-- Prompt --
Retype the full listing without altering anything.

-- Exercise material --
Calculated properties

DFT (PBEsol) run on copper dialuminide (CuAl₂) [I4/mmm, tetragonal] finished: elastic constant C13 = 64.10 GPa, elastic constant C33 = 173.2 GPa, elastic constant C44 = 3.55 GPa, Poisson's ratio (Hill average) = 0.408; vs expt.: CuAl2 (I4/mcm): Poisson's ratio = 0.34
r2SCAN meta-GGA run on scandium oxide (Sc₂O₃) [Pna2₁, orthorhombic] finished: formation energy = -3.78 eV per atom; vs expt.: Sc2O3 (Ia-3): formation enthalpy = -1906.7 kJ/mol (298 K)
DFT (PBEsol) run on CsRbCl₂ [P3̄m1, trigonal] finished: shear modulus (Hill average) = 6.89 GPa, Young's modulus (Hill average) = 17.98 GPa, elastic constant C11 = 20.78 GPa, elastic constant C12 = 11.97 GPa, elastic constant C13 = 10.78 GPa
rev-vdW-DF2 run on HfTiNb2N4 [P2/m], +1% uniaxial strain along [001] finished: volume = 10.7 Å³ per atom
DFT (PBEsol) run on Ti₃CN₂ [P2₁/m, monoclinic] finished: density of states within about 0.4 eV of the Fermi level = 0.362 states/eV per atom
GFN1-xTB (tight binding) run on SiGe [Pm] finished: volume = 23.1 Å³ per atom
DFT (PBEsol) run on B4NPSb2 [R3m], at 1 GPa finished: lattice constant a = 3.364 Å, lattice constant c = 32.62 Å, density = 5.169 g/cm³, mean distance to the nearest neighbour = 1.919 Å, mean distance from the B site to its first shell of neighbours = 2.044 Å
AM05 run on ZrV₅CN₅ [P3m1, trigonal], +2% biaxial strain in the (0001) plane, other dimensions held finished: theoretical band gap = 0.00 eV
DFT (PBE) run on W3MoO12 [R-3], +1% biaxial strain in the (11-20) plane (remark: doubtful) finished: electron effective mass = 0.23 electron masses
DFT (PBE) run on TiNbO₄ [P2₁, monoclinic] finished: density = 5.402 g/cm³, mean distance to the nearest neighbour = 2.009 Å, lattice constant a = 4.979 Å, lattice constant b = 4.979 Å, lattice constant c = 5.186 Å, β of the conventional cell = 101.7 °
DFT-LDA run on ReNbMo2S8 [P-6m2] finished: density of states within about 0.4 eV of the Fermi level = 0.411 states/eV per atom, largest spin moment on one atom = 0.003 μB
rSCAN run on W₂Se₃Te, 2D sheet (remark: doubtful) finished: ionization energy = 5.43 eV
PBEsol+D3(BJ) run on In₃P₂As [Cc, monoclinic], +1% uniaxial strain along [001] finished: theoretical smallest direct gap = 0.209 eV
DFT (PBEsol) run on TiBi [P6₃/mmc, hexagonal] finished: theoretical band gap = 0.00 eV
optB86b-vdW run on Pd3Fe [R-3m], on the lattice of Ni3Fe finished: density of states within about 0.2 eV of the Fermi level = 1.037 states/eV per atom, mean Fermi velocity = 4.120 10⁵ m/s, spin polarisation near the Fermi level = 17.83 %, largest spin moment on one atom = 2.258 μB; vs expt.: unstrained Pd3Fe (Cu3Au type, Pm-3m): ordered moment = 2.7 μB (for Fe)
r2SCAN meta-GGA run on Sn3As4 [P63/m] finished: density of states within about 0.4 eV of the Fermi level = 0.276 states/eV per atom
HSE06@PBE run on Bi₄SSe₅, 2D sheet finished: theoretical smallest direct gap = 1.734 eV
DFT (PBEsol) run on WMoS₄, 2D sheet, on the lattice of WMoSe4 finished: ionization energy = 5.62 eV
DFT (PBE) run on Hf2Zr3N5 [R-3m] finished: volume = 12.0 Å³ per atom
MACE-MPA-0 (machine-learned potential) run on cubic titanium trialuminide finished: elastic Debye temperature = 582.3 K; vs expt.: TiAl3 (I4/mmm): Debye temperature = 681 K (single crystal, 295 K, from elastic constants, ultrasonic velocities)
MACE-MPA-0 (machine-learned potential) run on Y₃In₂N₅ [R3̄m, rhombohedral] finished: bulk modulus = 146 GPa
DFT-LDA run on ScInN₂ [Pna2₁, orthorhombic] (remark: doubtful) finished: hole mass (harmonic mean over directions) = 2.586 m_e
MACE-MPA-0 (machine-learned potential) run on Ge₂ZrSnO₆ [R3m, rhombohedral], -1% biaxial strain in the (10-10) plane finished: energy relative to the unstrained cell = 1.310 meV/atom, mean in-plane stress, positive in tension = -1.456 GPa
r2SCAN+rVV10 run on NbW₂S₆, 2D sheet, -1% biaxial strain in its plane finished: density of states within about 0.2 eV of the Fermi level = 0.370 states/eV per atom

-- Solution for this task --
Calculated properties

DFT (PBEsol) run on copper dialuminide (CuAl₂) [I4/mmm, tetragonal] finished: elastic constant C13 = 64.10 GPa, elastic constant C33 = 173.2 GPa, elastic constant C44 = 3.55 GPa, Poisson's ratio (Hill average) = 0.408; vs expt.: CuAl2 (I4/mcm): Poisson's ratio = 0.34
r2SCAN meta-GGA run on scandium oxide (Sc₂O₃) [Pna2₁, orthorhombic] finished: formation energy = -3.78 eV per atom; vs expt.: Sc2O3 (Ia-3): formation enthalpy = -1906.7 kJ/mol (298 K)
DFT (PBEsol) run on CsRbCl₂ [P3̄m1, trigonal] finished: shear modulus (Hill average) = 6.89 GPa, Young's modulus (Hill average) = 17.98 GPa, elastic constant C11 = 20.78 GPa, elastic constant C12 = 11.97 GPa, elastic constant C13 = 10.78 GPa
rev-vdW-DF2 run on HfTiNb2N4 [P2/m], +1% uniaxial strain along [001] finished: volume = 10.7 Å³ per atom
DFT (PBEsol) run on Ti₃CN₂ [P2₁/m, monoclinic] finished: density of states within about 0.4 eV of the Fermi level = 0.362 states/eV per atom
GFN1-xTB (tight binding) run on SiGe [Pm] finished: volume = 23.1 Å³ per atom
DFT (PBEsol) run on B4NPSb2 [R3m], at 1 GPa finished: lattice constant a = 3.364 Å, lattice constant c = 32.62 Å, density = 5.169 g/cm³, mean distance to the nearest neighbour = 1.919 Å, mean distance from the B site to its first shell of neighbours = 2.044 Å
AM05 run on ZrV₅CN₅ [P3m1, trigonal], +2% biaxial strain in the (0001) plane, other dimensions held finished: theoretical band gap = 0.00 eV
DFT (PBE) run on W3MoO12 [R-3], +1% biaxial strain in the (11-20) plane (remark: doubtful) finished: electron effective mass = 0.23 electron masses
DFT (PBE) run on TiNbO₄ [P2₁, monoclinic] finished: density = 5.402 g/cm³, mean distance to the nearest neighbour = 2.009 Å, lattice constant a = 4.979 Å, lattice constant b = 4.979 Å, lattice constant c = 5.186 Å, β of the conventional cell = 101.7 °
DFT-LDA run on ReNbMo2S8 [P-6m2] finished: density of states within about 0.4 eV of the Fermi level = 0.411 states/eV per atom, largest spin moment on one atom = 0.003 μB
rSCAN run on W₂Se₃Te, 2D sheet (remark: doubtful) finished: ionization energy = 5.43 eV
PBEsol+D3(BJ) run on In₃P₂As [Cc, monoclinic], +1% uniaxial strain along [001] finished: theoretical smallest direct gap = 0.209 eV
DFT (PBEsol) run on TiBi [P6₃/mmc, hexagonal] finished: theoretical band gap = 0.00 eV
optB86b-vdW run on Pd3Fe [R-3m], on the lattice of Ni3Fe finished: density of states within about 0.2 eV of the Fermi level = 1.037 states/eV per atom, mean Fermi velocity = 4.120 10⁵ m/s, spin polarisation near the Fermi level = 17.83 %, largest spin moment on one atom = 2.258 μB; vs expt.: unstrained Pd3Fe (Cu3Au type, Pm-3m): ordered moment = 2.7 μB (for Fe)
r2SCAN meta-GGA run on Sn3As4 [P63/m] finished: density of states within about 0.4 eV of the Fermi level = 0.276 states/eV per atom
HSE06@PBE run on Bi₄SSe₅, 2D sheet finished: theoretical smallest direct gap = 1.734 eV
DFT (PBEsol) run on WMoS₄, 2D sheet, on the lattice of WMoSe4 finished: ionization energy = 5.62 eV
DFT (PBE) run on Hf2Zr3N5 [R-3m] finished: volume = 12.0 Å³ per atom
MACE-MPA-0 (machine-learned potential) run on cubic titanium trialuminide finished: elastic Debye temperature = 582.3 K; vs expt.: TiAl3 (I4/mmm): Debye temperature = 681 K (single crystal, 295 K, from elastic constants, ultrasonic velocities)
MACE-MPA-0 (machine-learned potential) run on Y₃In₂N₅ [R3̄m, rhombohedral] finished: bulk modulus = 146 GPa
DFT-LDA run on ScInN₂ [Pna2₁, orthorhombic] (remark: doubtful) finished: hole mass (harmonic mean over directions) = 2.586 m_e
MACE-MPA-0 (machine-learned potential) run on Ge₂ZrSnO₆ [R3m, rhombohedral], -1% biaxial strain in the (10-10) plane finished: energy relative to the unstrained cell = 1.310 meV/atom, mean in-plane stress, positive in tension = -1.456 GPa
r2SCAN+rVV10 run on NbW₂S₆, 2D sheet, -1% biaxial strain in its plane finished: density of states within about 0.2 eV of the Fermi level = 0.370 states/eV per atom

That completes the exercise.